Commercial Due Diligence – Energy & Environment

Commercial Due Diligence Case Study

A Chinese entrepreneur with world-class, IPR-protected technology?

  • China focused private equity firm evaluating investment in a Chinese engineering company providing clean coal technologies (the ‘Target’)
  • Target seeking funds to commercialize IPR-protected technology
  • Success depended on ability to compete with dominant technology which already had a 91% market share
  • An individual involved in the development of the Target’s technology was offering competing solutions raising questions about the value of the Target’s IPR
Identified key issues, including:
  • Industry and market segment attractiveness
  • Competitiveness of Target’s technology
  • Suitability of strategy
  • Achievability of financial forecast
  • Ability to enforce IPR
Our research and analysis included:
  • In-depth management interviews and site visits
  • Interviews all along the Target’s value chain to obtain exclusive information
  • Interviews and discussions with independent industry experts and influencers
  • Detailed analysis of expected customer acceptance of the Target’s offering
  • Obtaining expert estimates about future end-user compliance with emission guidelines (key driver of demand)
  • Analysis of government and industry statistics
  • Creating financial forecast based on realistic assumptions to support the client’s return analysis
  • Analysis revealed that the dominant technology was more competitive in an environment of low compliance with environmental regulations
  • We concluded that stricter enforcement would significantly increase the competitiveness of the Target’s technology due to lower total cost
  • Recommended Target to initiate IPR infringement case which it later won
  • The client invested in the Target at a favorable entry multiple
  • The Target – now the market leader in its niche – is on track for a domestic IPO
Team member comment:

“Given that the technology was unproven, investigating customer acceptance was key.
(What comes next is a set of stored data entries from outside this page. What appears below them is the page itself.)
Calculated properties

Task: estimate the PBE+D3 result for Cu2Bi2Al2S3Cl8 [P63/m] (remark: doubtful: it includes the strain energy of another functional's geometry).
Answer: formation energy -1.08 eV per atom

Task: estimate the r²SCAN result for Nb_Ti in TiO2 [#62] (substituted fraction x = 1/8) (remark: doubtful).
Answer: net spin moment of the cell 0.164 μB and largest spin moment on one atom 0.033 μB

Q: What does GGA-PBEsol give for Pt_Cu in Al2CuRu [#67] (substituted fraction x = 1/8)?
A: The lattice constant a is 5.080 Å, the lattice constant b is 8.140 Å, the lattice constant c is 5.124 Å, the mean distance from the doped site to its 12 nearest neighbours is 2.697 Å and the change in volume per atom is 0.861 %.

Q: What does DFT-LDA give for AlGaP2 (11-20) [#156] (thickness t = 5.8 Å) (remark: doubtful: it includes the strain energy of another functional's geometry)?
A: The surface energy is 1.05 J/m².

Q: What does GGA-PBE give for Al4BP5 [#8] (remark: doubtful)?
A: The electron effective mass is 0.42 electron masses.

Q: What does GGA-PBEsol give for Ga2In3P3As2 [#160]?
A: The lattice constant a is 4.093 Å, the lattice constant c is 50.28 Å, the density is 4.963 g/cm³, the mean distance to the nearest neighbour is 2.455 Å and the shortest distance between two atoms is 2.351 Å.

Q: What does PBE+D3(BJ) give for rock salt AlN (110) (thickness t = 4.3 Å)?
A: The surface energy is 4.08 J/m².

Q: What does r2SCAN+rVV10 give for In2Au (100) [#129] (thickness t = 5.3 Å)?
A: The density of states within about 0.2 eV of the Fermi level is 0.372 states/eV per atom.

Task: estimate the HSE result for a sheet of Pb3Bi2Sb4Te12.
Answer: electron affinity 4.32 eV

Task: estimate the PBE+D3 result for Te_Zn^{0} (site 1 of 3) in Zn3HgTe4 [#156] (32-atom supercell).
Answer: calculated widest gap near the Fermi level 0.344 eV and calculated gap between filled and empty levels 0.344 eV

Q: What does GGA-PBEsol give for Br substituting for Te (next to 1 Bi and 5 Sb) in BiSb3SeTe5 [P1] (1 in 15)?
A: The lattice constant a is 4.265 Å, the lattice constant b is 7.436 Å, the lattice constant c is 10.18 Å, the mean distance from the doped site to its 6 nearest neighbours is 3.207 Å and the change in volume per atom is 0.219 %.

Q: What does GGA-PBE give for Cl substituting for O in Cu2O [Cmme] (under +2.4% of biaxial strain in the (110) plane, 1 in 8)?
A: The calculated widest gap near the Fermi level is 0.416 eV and the calculated gap between filled and empty levels is 0.000 eV.
When undoped Cu2O (phase not stated) is measured, the band gap is 2.1 eV (low temperature, from exciton series, optical absorption).

Q: What does r²SCAN give for SnGe [P3m1]?
A: The density of states within about 0.4 eV of the Fermi level is 0.118 states/eV per atom.

Q: What does DFT-LDA give for Sn3Ge4C3 [#8]?
A: The volume is 17.8 Å³ per atom.

Q: What does PBE+rVV10L give for Bi substituting for Te in Ga4TeSeS2 [P3m1] (1 in 4) (remark: doubtful: the moment doesn't fit the electron count, so bands are partly filled on this k-mesh)?
A: The calculated gap between filled and empty levels is 0.000 eV.

Q: What does r²SCAN give for FeLiP (100) [#129] (thickness t = 9.1 Å) (remark: doubtful)?
A: The density of states within about 0.2 eV of the Fermi level is 0.525 states/eV per atom.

DFT results

interstitial molecular O2 in low-density amorphous InGaZnO4 (ρ = 5.53 g/cm³) / r2SCAN (remark: a learned potential made the glass; not checked against measurements, and a related check on crystals missed) / SD of ε(0/-2) over sites next to voids 0.24 eV / SD of ε(0/-1) over sites next to voids 0.33 eV / SD of ε(-1/-2) over sites next to voids 0.25 eV
first intermediate in the aqueous cleavage of the Ge-O bond of GeF3-OSiH3 (a cluster model of SiGe's oxide) by H3PO4, 3 further explicit waters, etchant at 1 mol/L, associative path; at this point: adduct / B3LYP-D4/C-PCM / r(Ge–O_leaving) 1.762 angstrom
Calculated properties

Calculations on Na2GeSe3 (Cmc21) with r2SCAN+rVV10 yield a calculated band gap of 2.05 eV. When Na2GeSe3 (P21/c) is measured, the band gap is 2.6 eV (absorption edge in optical transmission).
Calculations on Be6Mg2Te3Se5 (P1) with hybrid DFT (HSE06) yield a calculated band gap of 3.01 eV.
Calculations on AlZnNS (Pca21) with hybrid DFT (HSE06) yield a calculated band gap of 3.78 eV.
Calculations on MgAl3SnN5 (I-4) with hybrid DFT (HSE06) yield a calculated band gap of 3.38 eV.
Calculations on LiSiB (F-43m) (start: HSE06) with GW (G₀W₀@HSE06) yield a calculated band gap of 0.91 eV.
Calculations on Pd3Se (Cmcm) with DFT-PBEsol yield a calculated band gap of 0.00 eV.
With hybrid DFT (HSE06), we obtain for Ga4As2O9 (P2/m) a calculated band gap of 4.29 eV.
Calculations on MoCu2O4 (P4/nbm) with hybrid DFT (HSE06) yield a calculated band gap of 3.29 eV.
Calculations on SrCa6Zn8Os(CO3)16 (R-3) with hybrid DFT (HSE06) yield a calculated band gap of 2.99 eV.
With hybrid DFT (HSE06), we obtain for Mn3In2Cl8 (P63/mmc) a calculated band gap of 3.62 eV.
With hybrid DFT (HSE06), we obtain for ZnCdI4 (P-3m1) a calculated band gap of 1.18 eV.
Calculations on ZnBa2O3 (C2/c) with hybrid DFT (HSE06) yield a calculated band gap of 4.41 eV.
With DFT (r2SCAN), we obtain for trinickel phosphide (I-4) a calculated band gap of 0.00 eV. Experiment gives Ni3P (I-4) a band gap of 0 eV (a metal, no gap).
With DFT (r2SCAN), we obtain for V3Mn5Si16 (I4/mmm) a calculated band gap of 0.00 eV.
With HSE06+D3, we obtain for indium monoiodide (Cmcm) a calculated band gap of 1.30 eV.
With hybrid DFT (HSE06), we obtain for TiAlLaSrO6 (P4mm) a calculated band gap of 3.24 eV.
With hybrid DFT (HSE06), we obtain for Bi3Lu5S12 (Pm) a calculated band gap of 2.63 eV.
Calculations on In27Sc36Li6Cs5Te74 (R3) with r2SCAN+rVV10 yield a calculated band gap of 0.00 eV.
With r2SCAN+rVV10, we obtain for KTe4 (P21/c) a calculated band gap of 0.73 eV.
Calculations on ZnInGaSnAs2P2 (P-421m) with DD-RSH-CAM with spin-orbit coupling yield a calculated band gap of 1.24 eV.
Calculations on Ca3MnN3 (Cmcm) with hybrid DFT (HSE06) yield a calculated band gap of 1.54 eV.
Calculations on Y2Zn2S5 (C2/c) with hybrid DFT (HSE06) yield a calculated band gap of 3.52 eV.
Calculations on Cs2Te (Pnma) with DD-r2SCANH with spin-orbit coupling yield a calculated band gap of 3.42 eV. In the lab, it shows a band gap of 3.3 eV.
With DFT (r2SCAN), we obtain for plumbic oxide (I4/m) a calculated band gap of 0.70 eV. When PbO2 (β, P42/mnm) is measured, the optical gap is 1.7 eV.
Simulation summary

1. Ta2O5 (space group Cmcm): r²SCAN bulk over shear modulus 3.33, longitudinal sound speed 4.81 km/s, transverse sound speed 2.22 km/s, mean sound speed 2.51 km/s, Debye temperature 309 K, minimum lattice thermal conductivity 0.88 W/(m K) [lab value: Ta2O5 (phase not stated): longitudinal speed of sound = 4.8 km/s (textured sputtered film, surface acoustic waves), transverse speed of sound = 2.6 km/s (textured sputtered film, surface acoustic waves)]
2. Ba4AgAuO6 (space group Cmcm): r²SCAN bulk over shear modulus 2.21, longitudinal sound speed 4.20 km/s, transverse sound speed 2.23 km/s, mean sound speed 2.49 km/s, Debye temperature 281 K, minimum lattice thermal conductivity 0.69 W/(m K)
3. V2MoSiO6 (space group P1): r2SCAN+U bulk over shear modulus 2.21, longitudinal sound speed 8.13 km/s, transverse sound speed 4.32 km/s, mean sound speed 4.83 km/s, Debye temperature 667 K, minimum lattice thermal conductivity 2.0 W/(m K)
4. Ca4SnTe5 (space group I4/mmm): r2SCAN+rVV10 bulk over shear modulus 1.58, longitudinal sound speed 4.06 km/s, transverse sound speed 2.38 km/s, mean sound speed 2.64 km/s, Debye temperature 247 K, minimum lattice thermal conductivity 0.49 W/(m K)
5. C6H12MnN8O4 (space group P-1): r2SCAN+rVV10 bulk over shear modulus 2.49, longitudinal sound speed 4.15 km/s, transverse sound speed 2.12 km/s, mean sound speed 2.38 km/s, Debye temperature 334 K, minimum lattice thermal conductivity 1.0 W/(m K)
6. PdZr3S6 (space group R-3): r²SCAN (remark: metallic, and in good metals electrons carry most of the heat) bulk over shear modulus 2.42, longitudinal sound speed 4.56 km/s, transverse sound speed 2.35 km/s, mean sound speed 2.63 km/s, Debye temperature 285 K, minimum lattice thermal conductivity 0.68 W/(m K)
7. LaF3 (space group Pmmn): r²SCAN bulk over shear modulus 2.61, longitudinal sound speed 4.37 km/s, transverse sound speed 2.20 km/s, mean sound speed 2.47 km/s, Debye temperature 315 K, minimum lattice thermal conductivity 0.90 W/(m K) [lab value: LaF3 (hexagonal, P-3c1): Debye temperature = 392 K]
8. Ta3MnB7 (space group Cmcm): r²SCAN (remark: metallic, and in good metals electrons carry most of the heat) bulk over shear modulus 1.40, longitudinal sound speed 7.34 km/s, transverse sound speed 4.44 km/s, mean sound speed 4.91 km/s, Debye temperature 703 K, minimum lattice thermal conductivity 2.1 W/(m K)
9. Zr2Zn3In (space group Fmmm): r²SCAN (remark: metallic, and in good metals electrons carry most of the heat) bulk over shear modulus 1.50, longitudinal sound speed 5.23 km/s, transverse sound speed 3.11 km/s, mean sound speed 3.44 km/s, Debye temperature 389 K, minimum lattice thermal conductivity 0.92 W/(m K)
10. CaCuAu4Zn2 (space group R-3m): r²SCAN (remark: metallic, and in good metals electrons carry most of the heat) bulk over shear modulus 3.60, longitudinal sound speed 3.10 km/s, transverse sound speed 1.40 km/s, mean sound speed 1.58 km/s, Debye temperature 179 K, minimum lattice thermal conductivity 0.48 W/(m K)
11. perovskite TbMnO3: r2SCAN+U bulk over shear modulus 2.20, longitudinal sound speed 6.06 km/s, transverse sound speed 3.22 km/s, mean sound speed 3.60 km/s, Debye temperature 476 K, minimum lattice thermal conductivity 1.4 W/(m K)
12. Zr3Cu4Sn2 (space group P-62m): r²SCAN (remark: metallic, and in good metals electrons carry most of the heat) bulk over shear modulus 2.01, longitudinal sound speed 5.12 km/s, transverse sound speed 2.80 km/s, mean sound speed 3.12 km/s, Debye temperature 357 K, minimum lattice thermal conductivity 0.88 W/(m K)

YPdSn [P63mc] | DFT-r2SCAN | magnetic moment: 0.00 μB/atom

NaAg3O2 in Ibam, no. 72 / r2SCAN / electron effective mass: 1.05 mₑ
Mg3TiO2N2 in Fmm2 / r2SCAN+rVV10 / magnetization M: 0.00 μB/atom
ThBi in Fm-3m / r2SCAN+rVV10 / crystallographic density Dx: 10.85 g/cm^3 / energy relative to competing phases: 17 meV per atom / cohesive energy per atom: 5.19 eV atom⁻¹ / N(EF): 0.80 per eV per atom
ScCuAsCl in P-3m1, no. 164 / r2SCAN / static εr: 17.5
BaHgS2 in Pmc21, no. 26 / r2SCAN+rVV10 / lowest optical phonon frequency at Γ: 22 cm⁻¹ / highest optical phonon frequency for q → 0 including the nonanalytic term: 363 cm⁻¹
Ca2CdP2 in Cmc21, no. 36 / r2SCAN+rVV10, for one domain at 0 K / unsigned longitudinal piezoelectric modulus d in the c direction: 19.3 pC/N
HfSnTe4 in Pmn21, no. 31 / HSE06 / theoretical min. direct gap: 0.95 eV
Cs2GeV2O8 in P-3, no. 147 / r2SCAN+rVV10 / enthalpy of formation: -2.37 eV atom⁻¹
LiIr(SO4)2 in C2/m, no. 12 / r2SCAN / electronic dielectric constant: 3.30 / lowest optical phonon frequency at Γ: 110 cm⁻¹ / highest optical phonon frequency for q → 0 including the nonanalytic term: 1333 cm⁻¹ / wavenumber of the lowest infrared-active vibration: 132 cm⁻¹ / static birefringence: 0.97
SbAsO4 in P21/m / r2SCAN / static εr: 15.3
HgSbF3 in R3m, no. 160 / rev-vdW-DF2 / enthalpy of formation: -1.81 eV atom⁻¹
Pt3GeSi5 in Imm2, no. 44 / r2SCAN / enthalpy of formation: -0.39 eV atom⁻¹
potassium calcium iodide in Pnma, no. 62 / r2SCAN+rVV10 / electron effective mass: 1.72 mₑ
HfPtSi in Pnma, no. 62 / r2SCAN / V/N: 16.0 Å³ per atom; vs expt.: volume 15.91 Å³/atom (diffraction)
ruthenium monophosphide in Pnma, no. 62 / r2SCAN / enthalpy of formation: -0.63 eV atom⁻¹
K2NiS2 in Cmc21 / HSE06 / theoretical min. direct gap: 3.00 eV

DFT results

- Mo$_3$W$_2$S$_9$Se, neutral vacancy on the S sublattice (site 6 of 9) in a sheet, 30-atom cell: HSE06 (remark: doubtful) CBM depth below vacuum 4.45 eV
- Al2S3 [C2/m], (100) surface, 7.4 Å film: rev-vdW-DF2 CBM depth below vacuum 4.65 eV
- Pb$_5$STe$_4$ [#12], (110)-oriented surface, 8.5 Å film: r²SCAN CBM depth below vacuum 3.60 eV
- MoW$_3$S$_8$ [#6], 2D sheet, 2 layers: HSEsol (remark: doubtful) CBM depth below vacuum 4.02 eV
- Rb$_4$SSe [#166], (11$\bar{2}$0)-oriented surface, 11.0 Å film: PBEsol+D3 CBM depth below vacuum 1.82 eV
- PbSe$_2$ [#140], (100)-oriented surface, 9.6 Å film: HSE06 CBM depth below vacuum 4.63 eV
- MgY2HfO6 [P21/c], (010) surface, 5.7 Å film: HISS CBM depth below vacuum 1.88 eV
- RhMnCl$_6$ [#5], 2D sheet, 1 layer: HSE06 CBM depth below vacuum 6.31 eV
Computed values

indium zinc oxide (amorphous, 1 In per 5 Zn), Zn atom (bonded to 4 O; to 5 O without the defect; 2.06 Å from the defect) at an O vacancy (charge 0; the missing O was bonded to 4 Zn; nearest metals Zn at 1.7 Å, Zn at 1.9 Å, Zn at 2.1 Å, Zn at 2.8 Å and Zn at 2.9 Å) / LAK on r2SCAN geometries (remark: such values missed their lab check; a learned potential made the glass; it may ionize in a larger cell) / quadrupole coupling C_Q of ⁶⁷Zn: -12.9 MHz
amorphous oxide with a metal composition of In:Ga:Zn = 1:1:2, Zn atom (bonded to 4 O at 1.88 to 1.99 Å), pristine, quenched model 6 / LAK on r2SCAN geometries (remark: such values missed their lab check; a learned potential made the glass; the sign means little, as η is near 1) / quadrupole coupling C_Q of ⁶⁷Zn: -19.7 MHz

NaLaIn2Cl6 (space group R3, No. 146)
functional: PET-MAD-S 1.6 (machine-learned potential)
wavenumber of the lowest-lying optical phonon at the Brillouin zone centre (negative if imaginary): 31.50 cm⁻¹

RePt8 (space group I4/mmm, No. 139)
functional: BEEF-vdW
wavenumber of the lowest-lying optical phonon at the Brillouin zone centre (negative if imaginary): 77.26 cm⁻¹

Sn4BN3 (space group Pm-3m)
functional: r²SCAN
wavenumber of the lowest-lying optical phonon at the Brillouin zone centre (negative if imaginary): -76.69 cm⁻¹

BeAg2SnTe4 (space group I-42m), +1.5% shear strain between [100] and [001]
functional: GGA-PBEsol
wavenumber of the lowest-lying optical phonon at the Brillouin zone centre (negative if imaginary): 37.18 cm⁻¹

GeSn3S7Se (space group P3m1, No. 156)
functional: rVV10
wavenumber of the lowest-lying optical phonon at the Brillouin zone centre (negative if imaginary): 18.55 cm⁻¹

Sc2HfO5 (space group C2/c, No. 15)
functional: SevenNet-0 (machine-learned potential)
wavenumber of the lowest-lying optical phonon at the Brillouin zone centre (negative if imaginary): 101.1 cm⁻¹

K2ThCu2S4 (space group C2/m, No. 12)
functional: N12
wavenumber of the lowest-lying optical phonon at the Brillouin zone centre (negative if imaginary): 65.49 cm⁻¹

Cu2ZnSnS3Se (space group P1), -1% uniaxial strain along [010]
functional: PET-OMAD-S+D3(BJ) (machine-learned potential)
wavenumber of the lowest-lying optical phonon at the Brillouin zone centre (negative if imaginary): 63.18 cm⁻¹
{"formula": "the reaction AlCpI* → Al(Cp)* + I* on Al/Co-terminated CoAl(110)", "xc": "rev-vdW-DF2", "remark": "this method puts whole depositions too far uphill", "reaction energy (each species adsorbed separately) [eV]": -0.31}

{"compound": "WNiCuAl", "space_group": "P4mm", "method": "PBE", "remark": "without LO-TO splitting", "highest-frequency Γ mode without LO–TO splitting [cm⁻¹]": 301}
{"compound": "C3Ta2Ti", "space_group": "P-3m1", "method": "PET-OMAD-S (machine-learned potential)", "volume [A^3/atom]": 11}
{"compound": "PtSi2Ti", "space_group": "Pmmm", "system": "-3.6% uniaxial strain parallel to [010]", "method": "LAK", "mean density of states in a window of roughly ±0.4 eV centred on EF [states/eV per atom]": 0.502}
{"compound": "rutile-type O2W", "expt.": "O2W (monoclinic, P21/c): density 10.82 g/cm³ (X-ray density)", "method": "PBE", "mass density [g/cc]": 10.57, "lattice parameter a [angstrom]": 5.008, "unit-cell edge length c [angstrom]": 2.705}
{"compound": "NaSb", "space_group": "P63/mmc", "system": "starting from the NiAs-type structure", "method": "LDA", "remark": "doubtful", "mean density of states in a window of roughly ±0.2 eV centred on EF [states/eV per atom]": 0.493, "average band velocity magnitude at EF [10⁵ m/s]": 3.421}
{"compound": "spinel CdCr2Se4", "system": "under uniaxial strain of +2% in the [111] direction, other dimensions fixed", "expt.": "unstrained CdCr2Se4 (spinel, Fd-3m): saturation moment per atom 0.86 μB (4.2 K)", "method": "r2SCAN", "magnetic moment per atom [μB/atom]": 0.9}
{"compound": "MnBiS3", "space_group": "C2/m", "method": "rev-vdW-DF2", "maximum site-projected spin moment [μ_B]": 2.576}
{"compound": "wurtzite GeSi", "space_group": "P63mc", "system": "-3% uniaxial strain parallel to [11-20]", "method": "GFN1-xTB (tight binding)", "energy difference ΔE with respect to the unstrained lattice [meV/atom]": 7.614, "uniaxial normal stress (compression negative) [GPa]": -3.578}
{"compound": "As4Ca3Zn4", "space_group": "Immm", "method": "PBEsol", "mean density of states in a window of roughly ±0.4 eV centred on EF [states/eV per atom]": 0.195}
{"compound": "CCo3", "space_group": "Pnma", "system": "-3.6% uniaxial strain parallel to [100]", "method": "LDA", "mean density of states in a window of roughly ±0.4 eV centred on EF [states/eV per atom]": 1.170, "spin polarization near EF [%]": -40.55, "maximum site-projected spin moment [μ_B]": 0.908}
{"compound": "SSeZn2", "space_group": "P3m1", "system": "+1.5% uniaxial strain parallel to [11-20]", "method": "PBEsol+D3(BJ)", "calculated Eg (direct) [eV]": 1.790}
{"compound": "EuHgInNa", "space_group": "P4/nmm", "method": "r2SCAN", "formation energy per atom [eV per atom]": -0.4}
DFT results

Compound	Space group	System	Theory	Remark	Formation energy per atom [eV/atom]	lab value
CaInGe	P-62m	-	GGA-PBEsol	-	-0.5	-
Zr2CN	P4/mmm	-	GGA-PBE	-	-1.4	-
La2CuHfS6	Fm-3m	-	GGA-PBEsol	-	-1.4	-
InGaAlN3	P3m1	-	PET-OMat-S (machine-learned potential)	-	-0.6	-
14H-SiC	-	-	GGA-PBEsol	-	-0.3	SiC (3C, F-43m): formation enthalpy = -0.347 eV/atom (300 K)
SnCdSe2	-	sheet	GGA-PBEsol	doubtful: it includes the strain energy of another functional's geometry	-0.3	-
MgSnSSe	Pmm2	-	PET-OMAD-S (machine-learned potential)	-	-0.8	-
In4GaNAs4	I-4m2	-	GGA-PBEsol	-	-0.1	-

Simulation summary

Q: What does DFT-r2SCAN give for Mn2GaSi (P4/mmm)?
A: The calculated density is 6.65 g/cm^3, the signed distance to the hull of all other phases (positive above) is 94 meV atom⁻¹, the cohesive energy is 3.70 eV/atom and the N(E_F) is 0.54 per eV per atom.

Q: What does r2SCAN+D4 give for tellurium (Pm-3m)?
A: The calculated density is 6.63 g/cm^3, the signed distance to the hull of all other phases (positive above) is 73 meV atom⁻¹ and the N(E_F) is 0.54 per eV per atom.
In experiments on Te (amorphous), the density is 6 g/cm³ (293 K).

First-principles data

CdZnSSe [P3m1] / PBEsol / formation energy: -0.65 eV/atom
DFT results

ordered AlP0.4As0.6 (R3m) by GFN1-xTB (tight binding) (remark: without LO-TO splitting) -> highest zone-center phonon 428 cm⁻¹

The fact that customer acceptance depended on so many different variables made this a challenge. For example, a power plant operator burning high-sulfur content coal would benefit more from using the Target’s technology than an operator burning low sulfur coal. There was a whole range of these variables, some more easily quantifiable than others. In the end, a combination of interviews with existing and potential customers and analyzing total cost of ownership gave us the answer.”